Questions: Non-Harmonic Tones: Passing Tones and Embellishments
5 questions to test your understanding
Score: 0 / 5
Question 1 Multiple Choice
A student analyzing a Bach chorale sees a melody note D on a weak beat, surrounded by C on the preceding beat and E on the following beat, against an underlying C major chord (C–E–G). The student labels the harmony at that moment as a ii7 chord to account for the D. What error has the student made?
AD is diatonic to C major, so it must be a chord tone of whatever chord is present
BThe student treated a passing tone as a chord tone, producing an incorrect harmonic analysis
CThe student correctly identified the D — passing tones that are diatonic always change the harmony
DThe student should have labeled it a suspension rather than a passing tone
The D fills in stepwise motion from C to E, falls on a weak beat, and connects two chord tones of the C major chord — it is a passing tone. Passing tones belong to the melodic surface, not the harmonic structure. When a melody note doesn't fit the underlying chord, the correct analytical move is to identify it as a non-harmonic tone, not to reanalyze the chord to include it. Reanalyzing the chord produces cascading errors in Roman numeral analysis. This is the most consequential practical skill non-harmonic tones teach.
Question 2 Multiple Choice
Which of the following best defines a suspension?

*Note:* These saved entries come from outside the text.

r2SCAN meta-GGA gives an O atom (bonded to 3 In and 1 Ga; 2.88 Å from the defect) at an O vacancy holding one H (charge -1; as H on metal; the missing O was bonded to 3 In and 1 Zn; nearest metals In at 1.7 Å, In at 2.0 Å, In at 2.3 Å, In at 3.5 Å and In at 3.9 Å) in amorphous oxide with a metal composition of In:Ga:Zn = 10:1:1 (remark: not checked against measurements; a learned potential made the glass; it may ionize in a larger cell; metals trap two of the electrons, and in HSE06 such forms are almost never as stable as charge +1; without the cell's charged background, about 0.2 eV higher per unit of positive charge; with the core hole its sign may differ) a ΔEB(O 1s, initial state) with respect to the pristine-film O average of 0.24 eV and an initial-state O 1s core-level binding energy shift relative to the same atom in the defect-free structure of 0.07 eV.
r2SCAN meta-GGA gives an O atom (bonded to 1 In, 1 Ga and 1 Zn; 2.80 Å from the defect) at an O vacancy holding one H (charge -1; as H on metal; the missing O was bonded to 1 In and 3 Zn; nearest metals Ga at 1.5 Å, In at 1.8 Å, Zn at 2.5 Å, Zn at 2.6 Å and Zn at 3.3 Å) in amorphous oxide with a metal composition of In:Ga:Zn = 1:1:4 (remark: not checked against measurements; a learned potential made the glass; metals trap two of the electrons, and in HSE06 such forms are almost never as stable as charge +1; without the cell's charged background, about 0.2 eV higher per unit of positive charge; with the core hole its sign may differ) a ΔEB(O 1s, initial state) with respect to the pristine-film O average of -0.25 eV and an initial-state O 1s core-level binding energy shift relative to the same atom in the defect-free structure of -0.21 eV.
r2SCAN meta-GGA gives an O atom (of a hydroxyl; neighbours Zn at 1.94 Å (which has 4 O), Zn at 2.08 Å (4 O), Zn at 2.12 Å (4 O); H at 0.967 Å; 0.97 Å from the defect) at interstitial H (charge +1; as a hydroxyl; nearest metals Zn at 2.4 Å, Zn at 2.6 Å, Zn at 2.6 Å, Zn at 2.6 Å and Zn at 2.7 Å) in amorphous Ga-Zn mixed oxide with a molar Ga-to-Zn ratio of 1:5 (remark: not checked against measurements; a learned potential made the glass; without the cell's charged background, about 0.2 eV higher per unit of positive charge; with the core hole its sign may differ) a ΔEB(O 1s, initial state) with respect to the pristine-film O average of 1.19 eV and an initial-state O 1s core-level binding energy shift relative to the same atom in the defect-free structure of 1.38 eV.
r2SCAN meta-GGA gives an O atom (bonded to 3 In and 1 Ga; to 4 In and 1 Ga without the defect; 2.62 Å from the defect) at an O vacancy holding one H (charge +1; as H on metal; the missing O was bonded to 4 In; nearest metals In at 2.2 Å, In at 2.3 Å, In at 2.4 Å, In at 2.5 Å and In at 3.7 Å) in amorphous In-Ga mixed oxide with a molar In-to-Ga ratio of 1:1 (remark: not checked against measurements; a learned potential made the glass; without the cell's charged background, about 0.2 eV higher per unit of positive charge; with the core hole its sign may differ) a ΔEB(O 1s, initial state) with respect to the pristine-film O average of -0.31 eV and an initial-state O 1s core-level binding energy shift relative to the same atom in the defect-free structure of 0.02 eV.
r2SCAN meta-GGA gives an O atom (bonded to 4 Zn; 3.14 Å from the defect) at interstitial H (charge -1; as H on metal; nearest metals Zn at 1.6 Å, Zn at 1.8 Å, In at 2.2 Å, Zn at 2.6 Å and Zn at 3.4 Å) in amorphous In-Zn oxide (In:Zn = 1:3) (remark: not checked against measurements; a learned potential made the glass; usually not the lowest form at this charge; includes a lasting rearrangement of the glass; without the cell's charged background, about 0.2 eV higher per unit of positive charge; with the core hole its sign may differ) a ΔEB(O 1s, initial state) with respect to the pristine-film O average of 0.26 eV and an initial-state O 1s core-level binding energy shift relative to the same atom in the defect-free structure of 0.28 eV.
r2SCAN meta-GGA gives an O atom (bonded to 2 In and 2 Zn; 2.94 Å from the defect) at interstitial H (charge +1; as a hydroxyl; nearest metals Zn at 2.4 Å, In at 2.6 Å, In at 2.6 Å, Ga at 2.9 Å and Ga at 3.0 Å) in amorphous oxide with a metal composition of In:Ga:Zn = 1:2:1 (remark: not checked against measurements; a learned potential made the glass; without the cell's charged background, about 0.2 eV higher per unit of positive charge; with the core hole its sign may differ) a ΔEB(O 1s, initial state) with respect to the pristine-film O average of 0.25 eV and an initial-state O 1s core-level binding energy shift relative to the same atom in the defect-free structure of 0.22 eV.
r2SCAN meta-GGA gives an O atom (bonded to 2 In and 1 Ga; 3.59 Å from the defect) at interstitial H (charge +1; as a hydroxyl; nearest metals Ga at 2.3 Å, Ga at 2.3 Å, Zn at 2.4 Å, Zn at 2.5 Å and In at 2.6 Å) in amorphous oxide with a metal composition of In:Ga:Zn = 2:2:1 (remark: not checked against measurements; a learned potential made the glass; includes a lasting rearrangement of the glass; without the cell's charged background, about 0.2 eV higher per unit of positive charge; with the core hole its sign may differ) a ΔEB(O 1s, initial state) with respect to the pristine-film O average of -0.25 eV and an initial-state O 1s core-level binding energy shift relative to the same atom in the defect-free structure of -0.09 eV.
r2SCAN meta-GGA gives an O atom (bonded to 1 In, 1 Ga and 1 Zn; 3.23 Å from the defect) at interstitial H (charge +1; as a hydroxyl; nearest metals Ga at 2.4 Å, Zn at 2.5 Å, Ga at 3.1 Å, In at 3.2 Å and Zn at 3.7 Å) in amorphous oxide with a metal composition of In:Ga:Zn = 3:2:1 (remark: not checked against measurements; a learned potential made the glass; without the cell's charged background, about 0.2 eV higher per unit of positive charge; with the core hole its sign may differ) a ΔEB(O 1s, initial state) with respect to the pristine-film O average of -0.75 eV and an initial-state O 1s core-level binding energy shift relative to the same atom in the defect-free structure of 0.13 eV.
r2SCAN meta-GGA predicts that an O atom (bonded to 3 In and 1 Zn; 3.72 Å from the defect) at interstitial H (charge +1; as a hydroxyl; nearest metals In at 2.6 Å, In at 2.6 Å, In at 3.0 Å, Ga at 3.2 Å and In at 3.8 Å) in amorphous oxide with a metal composition of In:Ga:Zn = 3:1:1 (remark: not checked against measurements; a learned potential made the glass; without the cell's charged background, about 0.2 eV higher per unit of positive charge; with the core hole its sign may differ) has a ΔEB(O 1s, initial state) with respect to the pristine-film O average of -0.03 eV and an initial-state O 1s core-level binding energy shift relative to the same atom in the defect-free structure of 0.02 eV.
r2SCAN meta-GGA gives an O atom (bonded to 2 In and 2 Zn; 3.60 Å from the defect) at an O vacancy (charge 0; the missing O was bonded to 2 In and 2 Zn; nearest metals Zn at 1.7 Å, In at 1.8 Å, In at 2.1 Å, Zn at 2.9 Å and Zn at 3.5 Å) in amorphous In-Zn mixed oxide with a molar In-to-Zn ratio of 1:2 (remark: not checked against measurements; a learned potential made the glass; it may ionize in a larger cell; with the core hole its sign may differ) a ΔEB(O 1s, initial state) with respect to the pristine-film O average of 0.11 eV and an initial-state O 1s core-level binding energy shift relative to the same atom in the defect-free structure of -0.04 eV.
r2SCAN meta-GGA gives an O atom (of a hydroxyl; neighbours Ga at 1.98 Å (which has 5 O), In at 2.14 Å (6 O); H at 0.988 Å; 0.99 Å from the defect) at interstitial H (charge -1; as a hydroxyl; nearest metals Ga at 2.5 Å, In at 2.6 Å, Zn at 2.8 Å, Zn at 2.9 Å and In at 3.1 Å) in amorphous InGaZnO4 (remark: not checked against measurements; a learned potential made the glass; it may ionize in a larger cell; metals trap two of the electrons, and in HSE06 such forms are almost never as stable as charge +1; without the cell's charged background, about 0.2 eV higher per unit of positive charge; with the core hole its sign may differ) a ΔEB(O 1s, initial state) with respect to the pristine-film O average of 0.26 eV and an initial-state O 1s core-level binding energy shift relative to the same atom in the defect-free structure of 0.08 eV.
r2SCAN meta-GGA gives an O atom (neighbours Ga at 1.85 Å (which has 4 O), In at 2.08 Å (5 O), In at 2.10 Å (6 O); 2.51 Å from the defect) at interstitial H (charge -1; as H on metal; nearest metals In at 1.8 Å, In at 2.1 Å, Zn at 2.6 Å, Ga at 3.1 Å and In at 3.2 Å) in amorphous oxide with a metal composition of In:Ga:Zn = 3:1:2 (remark: not checked against measurements; a learned potential made the glass; usually not the lowest form at this charge; without the cell's charged background, about 0.2 eV higher per unit of positive charge; with the core hole its sign may differ) a ΔEB(O 1s, initial state) with respect to the pristine-film O average of -0.45 eV and an initial-state O 1s core-level binding energy shift relative to the same atom in the defect-free structure of -0.41 eV.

Calculated properties

TiNbSi₄(1 1 0) [F222, #22], film thickness 6.2 Å by DFT (PBE) => E_vac − E_F 4.2 eV
ThPd [Pnma], (001) surface, 14.5 Å film by DFT (PBEsol) => E_vac − E_F 3.2 eV
CsCl-type LiAg [Pm-3m], (110) surface, 8.8 Å film by DFT (PBE) => E_vac − E_F 3.4 eV
Hf₂NbN₃(0 0 1) [Immm, #71], film thickness 9.5 Å by revPBE => E_vac − E_F 2.8 eV
Co₂NiSi₆(1 0 0) [I4/mmm, #139], film thickness 3.8 Å by r2SCAN+rVV10 (remark: doubtful: the cell's symmetry or starting geometry may have kept it from a lower structure) => E_vac − E_F 4.9 eV
FeNiB2 [Amm2], (010) surface, 4.3 Å film by DFT (PBEsol) => E_vac − E_F 4.8 eV
ordered Hf₀.₅Ti₀.₅N(1 1 0) [P4/mmm, #123], film thickness 8.8 Å by DFT (LDA) => E_vac − E_F 2.7 eV
V₃CN₂(10-10) [P-3m1, #164], film thickness 5.1 Å by DFT (LDA) => E_vac − E_F 4.7 eV
ζ′-Ag₂Ga(10-10), film thickness 6.8 Å by DFT (PBE) => E_vac − E_F 4.5 eV
CoWP(0 1 0) [Pnma, #62], film thickness 5.6 Å by DFT (PBEsol) => E_vac − E_F 5.0 eV
orthorhombic NiGe(0 0 1), film thickness 11.5 Å by DFT (PBE) => E_vac − E_F 4.4 eV
Hf₂CN(1 1 0) [P4/mmm, #123], film thickness 4.5 Å by DFT (PBE) => E_vac − E_F 2.5 eV
Ta₂GaC, slab model of the (10-10) surface, thickness ≈ 8 Å, indices referred to the ordered cell, In substituted for the outermost Ga by DFT (PBEsol) => E_vac − E_F 4.3 eV
PbPd₂As₂(1 0 0) [P4/nmm, #129], film thickness 8.8 Å by DFT (PBEsol) => E_vac − E_F 4.7 eV
fcc Yb [Fm-3m], (001) surface, 5.4 Å film by DFT (r2SCAN) (remark: doubtful) => E_vac − E_F 2.4 eV; vs expt.: Yb (Fm-3m): work function = 2.6 eV (approximate value)
LaTe, slab model of the (001) surface, thickness of about 10 Å, with substitution of the outermost La by Ce by DFT (PBE) => E_vac − E_F 2.8 eV
RuIrSi₂, slab model of the (110) surface, thickness of about 15 Å, with substitution of the outermost Ru by Pd by DFT (PBEsol) => E_vac − E_F 4.8 eV
hcp Cu(0001) [P6₃/mmc, #194], film thickness 10.6 Å by PBE+D3(BJ) => E_vac − E_F 4.8 eV; vs expt.: Cu (Fm-3m): work function = 4.65 eV (clean metal electrode)
V₂Cl(0 0 1) [C222, #21], film thickness 17.2 Å by DFT (PBE) => E_vac − E_F 4.5 eV
InS(0 1 0) [Pnnm, #58], film thickness 21.4 Å by DFT (r2SCAN) => E_vac − E_F 4.6 eV
CaLaCd2, (110) film, about 11 Å thick, with Sc for the outermost Ca by DFT (PBE) => E_vac − E_F 2.7 eV
CoNiAl₂(0 0 1) [P2₁, #4], film thickness 9.1 Å by DFT (PBE) => E_vac − E_F 4.5 eV
ScNbSi₂(0 1 0) [Pmc2₁, #26], film thickness 10.4 Å by DFT (LDA) => E_vac − E_F 3.6 eV
ordered In₀.₅Ga₀.₅Se, point defect Pb_In in a sheet, 1/9 substitution by DFT (PBEsol) (remark: doubtful) => E_vac − E_F 4.8 eV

DFT results

We ran DFT (r2SCAN) on Zn5Si (space group P-62m) and found that its out-of-plane (c-axis) ρλ product is 6.991 10⁻¹⁶ Ω m².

First-principles data

With PBEsol ΔSCF on r2SCAN+rVV10 geometries, we obtain for a surface Cu atom (bonded to 9 Cu, and to Cl of the adsorbate; 0.1 Å above the adsorbate-free surface's top heavy atom; one of 3 alike) beside intact adsorbed TaCl5 on pristine Cu(111) (at a coverage of 1.14/nm²) (remark: its lab check passed, but had no case like this) a core-level Cu 2p3/2 binding energy (from the Fermi level, calibrated to one measured line) of 932.69 eV and a core-level Cu 2p3/2 binding-energy shift (relative to the substrate's own line) of -0.12 eV.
DFT results

compound & symmetry & system & functional & volume [Å³/atom] & lab value \\
\hline
Sr₂GeTe₂F₂ & P4̄m2, no. 115 & - & PET-MAD-S 1.6 (machine-learned potential) & 26.1 & - \\
LiBiS₂ & R3̄m, no. 166 & under biaxial strain of -1.5% in the (0001) plane & r2SCAN meta-GGA & 21.0 & - \\
lanthanum disilicide & P6/mmm, no. 191 & - & r2SCAN+SOC & 21.7 & - \\
ordered Cd₀.₂₅Zn₀.₇₅Se & R3m, no. 160 & under biaxial strain of -1.2% in the (112̄0) plane & r2SCAN+D3(BJ) & 23.5 & - \\
HfAuAg & I4mm, no. 107 & - & DFT (PBEsol) & 17.9 & - \\
stannite-type Cu₂CdSnTe₄ & - & -1.6% strain applied along the [001] axis & MACE-MPA-0 (machine-learned potential) & 31.1 & - \\
InGa₃Al₃N₇ & R3m, no. 160 & - & PET-OMAD-S (machine-learned potential) & 11.6 & - \\
LuWN₃ & P2₁/m, no. 11 & - & r2SCAN meta-GGA & 14.8 & - \\
potassium germyl & R3m, no. 160 & - & r2SCAN meta-GGA & 17.1 & - \\
TaWMo₂N₄ & P3̄m1, no. 164 & under 3 GPa & r2SCAN-L & 10.2 & - \\
ZrPt₄Sn & F4̄3m, no. 216 & - & DFT-LDA & 17.0 & - \\
strontium aluminum niobate & I4/m, no. 87 & -2.4% strain applied along the [110] axis & MACE-MPA-0+D3(BJ) (machine-learned potential) & 11.8 & - \\
bixbyite indium(III) oxide & - & - & r2SCAN meta-GGA & 13.1 & volume 12.94 Å³/atom (diffraction) \\
MoCo₃ & Pmmn, no. 59 & - & SevenNet-0 (machine-learned potential) & 11.6 & MoCo3 (P63/mmc): volume 11.69 Å³/atom (diffraction) \\
CsRbThGeS₄ & P2/m, no. 10 & - & HSE06 hybrid DFT & 29.3 & - \\
chalcopyrite zinc silicon phosphide & I4̄2d, no. 122 & - & MACE-MPA-0+D3(BJ) (machine-learned potential) & 19.0 & - \\
InAl3P2SbAs & Amm2 & - & PET-MAD-S 1.6 (machine-learned potential) & 24.4 & - \\
NiSn & P6₃/mmc, no. 194 & +1.5% strain applied along the [0001] axis & DFT-LDA & 16.4 & unstrained NiSn (P63/mmc): volume 18.18 Å³/atom (diffraction) \\
Be₃ZnSe₄ & P4̄3m, no. 215 & - & PET-OMAD-S (machine-learned potential) & 18.2 & - \\
A15 V₃Sn & - & - & r2SCAN+D3(BJ) & 14.7 & volume 15.23 Å³/atom (diffraction) \\
ZrHf₂SSe₅ & P3m1, no. 156 & -1% strain applied along the [112̄0] axis & r2SCAN+rVV10 & 24.7 & - \\
CaYSeS & R3m, no. 160 & - & r2SCAN+SOC & 23.3 & - \\
AgNi₂Ga & P4/mmm, no. 123 & - & HISS & 12.8 & - \\
TaW₂VP₄ & P6̄m2, no. 187 & - & DFT (PBEsol) & 14.2 & - \\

gas-phase reaction Ti(CH3)2Cp2 → Ti(CH2)Cp2 + CH4 / ωB97M(2)//PBE0-D3(BJ) (remark: the same calculation in ωB97M-V missed its lab check on main-group barriers) / activation enthalpy at 298 K (one step): 114.3 kJ/mol
tungsten disilicide (I4/mmm), unsupported (110) film with a thickness of 1.14 nm, made, 5-layer slab at 300 K, current in the [1-10] direction / r2SCAN meta-GGA (remark: not checked against measurements) / width-normalised Sharvin conductance G<sub>Sh</sub>/W: 6.15 G₀/nm / area-specific ballistic conductance G<sub>bal</sub>/A: 0.419 ×10¹⁵ S/m² / ratio of ballistic conductance per cross-sectional area to that of the bulk: 3.20 / electrical conductivity normalized to the bulk value for the same constant relaxation time: 1.75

Simulation summary

formula	symmetry	functional	result
Ca2PdPt4Ge3	P-4m2	r²SCAN	width of the energy range where the principal components of Re ε differ in sign 0.00 eV; average imaginary part of the interband relative permittivity (800–2500 nm) 36
Bi$_{2}$Ir$_{2}$Zr$_{5}$	Cmce	r²SCAN	DOS at the Fermi level (SOC included) 0.71 per eV per atom
Fe$_{2}$In$_{2}$O$_{7}$	Fd-3m	r2SCAN+U	NN Fe–O separation 1.92 angstrom; NN In–O separation 2.13 angstrom
Sb$_{4}$TaV$_{4}$	I4/m	r²SCAN	average spin moment per V atom including induced moments 1.36 Bohr magnetons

Simulation summary

1. benzotriazole adsorbed on bare θ-TaN(0001), ending in Ta, adsorbed without dissociation, 1.12/nm²: r2SCAN+rVV10 (remark: the surface is metastable, as it has a lower form) shortest C(adsorbate)-Ta(surface) bond length 2.15 Å, shortest N(adsorbate)-Ta(surface) bond length 2.08 Å, shortest H(adsorbate)-Ta(surface) bond length 2.26 Å, maximum change in N–N bond length upon adsorption 0.157 Å, maximum change in C–C bond length upon adsorption 0.125 Å, largest adsorption-induced change in C-N bond length 0.099 Å
2. Zr(NMe2)4 adsorbed on bare Ta(110), adsorbed without dissociation, 0.81/nm²: r2SCAN+rVV10 shortest C(adsorbate)-Ta(surface) bond length 2.78 Å, shortest N(adsorbate)-Ta(surface) bond length 2.26 Å, largest adsorption-induced change in Zr-N bond length 0.165 Å, largest adsorption-induced change in C-N bond length 0.032 Å, largest adsorption-induced change in C-H bond length 0.020 Å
Calculated properties

Al3In5N4P4 (space group Cm)
functional: SevenNet-l3i5 (machine-learned potential)
formation enthalpy: -0.22 eV atom⁻¹

MgZnO2 (space group Cm)
functional: PBE
mean Zn–neighbor distance (4 nearest neighbors): 2.010 angstrom
mean Mg–neighbor distance (4 nearest neighbors): 1.987 angstrom

monoclinic Mg3NiF8 (space group #10), neutral H interstitial, 24-atom supercell, referenced to the pure elements
functional: PBEsol
E_f: 1.70 eV

Cu (copper), (001) face, 10.9 Å thin film
functional: PBE
surface formation energy: 1.42 J m⁻²
observed: Cu (Fm-3m): mean surface energy = 1.725 J/m² (crystal-vapour)

PtNi3Si4 (space group R3), neutral Pt-on-Si antisite (next to 6 Ni, 1 Pt and 6 Si), 32-atom cell
functional: PBEsol
DOS within ~0.4 eV of EF: 0.325 states/eV per atom

trigonal ordered Cd0.5Zn0.5O (space group #156)
functional: PBEsol
lattice constant a: 3.379 angstrom
lattice parameter c: 5.636 angstrom

BC8 tin
functional: optB86b-vdW
computed energy gap: 0.00 eV
observed: Sn (Fd-3m): band gap = 0 eV (at an unstated temperature)

tetragonal Li4Cu3AgS4 (space group #121)
functional: PBEsol
remark: doubtful: the gap is so narrow that the bands may be inverted
average electron effective mass: 0.07 m_0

First-principles data

Q: What does HSE06@PBE give for hexagonal Al$_2$GaInN$_4$ (space group P-6m2) (at p = 2 GPa)?
A: The theoretical smallest direct gap is 2.986 eV.

Q: What does DFT-LDA give for hafnium zirconate (space group P-3m1, #164)?
A: The theoretical smallest direct gap is 4.312 eV.

Task: estimate the GGA-PBEsol result for BaCeNaO$_6$Sb (space group #216) (ε_[111] = -0.5%, uniaxial).
Answer: theoretical smallest direct gap 2.069 eV

Q: What does GW (G0W0@PBE) give for rock-salt caesium fluoride (space group Fm-3m, #225) (at 4 GPa)?
A: The theoretical smallest direct gap is 8.298 eV.

Q: What does HSE06@PBE give for HfSn<sub>2</sub>SiO<sub>8</sub> (space group Cmmm, #65) (-1.5% biaxial strain in the (001) plane)?
A: The theoretical smallest direct gap is 4.272 eV.

Q: What does PBEsol0 give for silicon dicarbide (space group P-3m1, #164) (+0.5% biaxial strain in the (0001) plane)?
A: The theoretical smallest direct gap is 3.793 eV.

Q: What does HSE give for B1 lithium chloride (+1% uniaxial strain along [111])?
A: The theoretical smallest direct gap is 7.575 eV.
As measured, unstrained LiCl (Fm-3m) has a band gap of 9.5 eV (approximate, exciton absorption not clearly separated, optical absorption).

Task: estimate the GW (G0W0@PBE) result for Nowotny–Juza lithium zinc phosphide (+1% uniaxial strain along [001], other dimensions held).
Answer: theoretical smallest direct gap 2.399 eV

Task: estimate the GW (G0W0@PBE) result for SnGe<sub>3</sub>SSe<sub>3</sub> (space group Pm, #6) (+3.6% uniaxial strain along [010]).
Answer: theoretical smallest direct gap 1.049 eV

Q: What does GGA-PBE give for NaBaZrBiO<sub>6</sub> (space group F-43m, #216) (+2.4% biaxial strain in the (001) plane) (remark: doubtful)?
A: The theoretical smallest direct gap is 0.944 eV.

Q: What does GW (G0W0@PBE) give for ScInGa<sub>2</sub>O<sub>6</sub> (space group R3, #146)?
A: The theoretical smallest direct gap is 4.061 eV.

Task: estimate the HSE result for Hf<sub>2</sub>N<sub>2</sub>O (space group C2/c, #15).
Answer: theoretical smallest direct gap 3.268 eV

Q: What does PBE0@PBE give for BaSiO3 (space group Amm2) (+2% biaxial strain in the (001) plane)?
A: The theoretical smallest direct gap is 5.725 eV.

Task: estimate the B3LYP result for GaAlN<sub>2</sub> (space group P3m1, #156) (+3% biaxial strain in the (0001) plane, other dimensions held).
Answer: theoretical smallest direct gap 4.123 eV

Q: What does HSE06@PBE give for TeMoO<sub>6</sub> (space group P4/mbm, #127)?
A: The theoretical smallest direct gap is 1.946 eV.

Q: What does SCAN give for SnGeO<sub>2</sub> (space group P4/nmm, #129) (+3% biaxial strain in the (001) plane)?
A: The theoretical smallest direct gap is 2.122 eV.

Task: estimate the GGA-PBE result for MoCr<sub>2</sub>Si<sub>6</sub> (space group C222, #21) (+0.5% biaxial strain in the (001) plane).
Answer: theoretical smallest direct gap 0.393 eV

Task: estimate the HSE result for PbBaZr<sub>2</sub>O<sub>6</sub> (space group P4/mmm, #123) (+2% uniaxial strain along [100], other dimensions held).
Answer: theoretical smallest direct gap 4.686 eV

Task: estimate the DFT-LDA result for SnSi<sub>5</sub> (space group P3m1, #156) (remark: doubtful: the gap is so narrow that the bands may be crossed or inverted).
Answer: theoretical smallest direct gap 0.551 eV

Task: estimate the DFT-LDA result for hexagonal lanthanum sesquioxide (space group P-3m1, #164) (-1% uniaxial strain along [0001]).
Answer: theoretical smallest direct gap 3.820 eV
In the lab, La2O3 (C-form, Ia-3) shows an optical gap of 5.6 eV (film, onset of strong absorption, UV absorption edge).

Q: What does GGA-PBE give for a sheet of V2O5 (+3% uniaxial strain along a shortest lattice vector)?
A: The theoretical smallest direct gap is 2.316 eV.

Task: estimate the HSE06@PBE result for Pb<sub>3</sub>Zn<sub>3</sub>Sb<sub>2</sub>WO<sub>14</sub> (space group P321, #150).
Answer: theoretical smallest direct gap 3.743 eV

Task: estimate the LDA+U result for Pb2ZrTiO6 (space group P4mm).
Answer: theoretical smallest direct gap 2.776 eV

Q: What does r2SCAN+rVV10 give for rock-salt lithium fluoride?
A: The theoretical smallest direct gap is 10.38 eV.
Measurements on LiF (Fm-3m) find a band gap of 13.6 eV (direct).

AA non-harmonic note approached by leap and resolved by step, creating an accented dissonance
BA chord tone from the previous harmony held into the next beat where the harmony has changed, creating a dissonance that resolves down by step
CA note that fills in stepwise motion between two chord tones on weak beats
DA non-harmonic note that briefly departs from a chord tone by a step and returns to it
A suspension has three parts: preparation (the note as a chord tone in the previous harmony), suspension (the note held into the next harmony, where it becomes dissonant), and resolution (the note moving down by step to the new chord tone). The dissonance falls on a strong beat, which is what makes suspensions so expressive — the resolution feels earned. Option A describes an appoggiatura. Option C describes a passing tone. Option D describes a neighboring tone.
Question 3 True / False
Passing tones change the underlying harmony of the passage where they occur.
TTrue
FFalse
Answer: False
Passing tones are melodic ornaments that animate the surface of the music without altering the harmonic structure. They occur 'against' the harmony — creating brief dissonance — but their resolution is built in (the next chord tone completes the stepwise motion), and they do not define new chords. The underlying harmony remains whatever chord the strong beats establish. Understanding this is what allows you to keep harmonic analysis clean: non-harmonic tones are surface events, not harmonic events.
Question 4 True / False
The appoggiatura typically creates more expressive tension than a passing tone because it falls on a strong beat and is approached by leap.
TTrue
FFalse
Answer: True
An appoggiatura 'leans' into a chord tone from a step away (approached by leap, resolved by step), landing on a strong beat where the dissonance is maximally exposed. This rhythmic weight — dissonance on the strong beat rather than on the weak beat — is what gives the appoggiatura its characteristic yearning intensity. The passing tone, by contrast, occurs on a weak beat and is 'in transit' rather than landing, giving it a smoother, less emotionally loaded feel.
Question 5 Short Answer
Why is it important to distinguish non-harmonic tones from chord tones when doing harmonic analysis? What error results from treating every melody note as belonging to the underlying chord?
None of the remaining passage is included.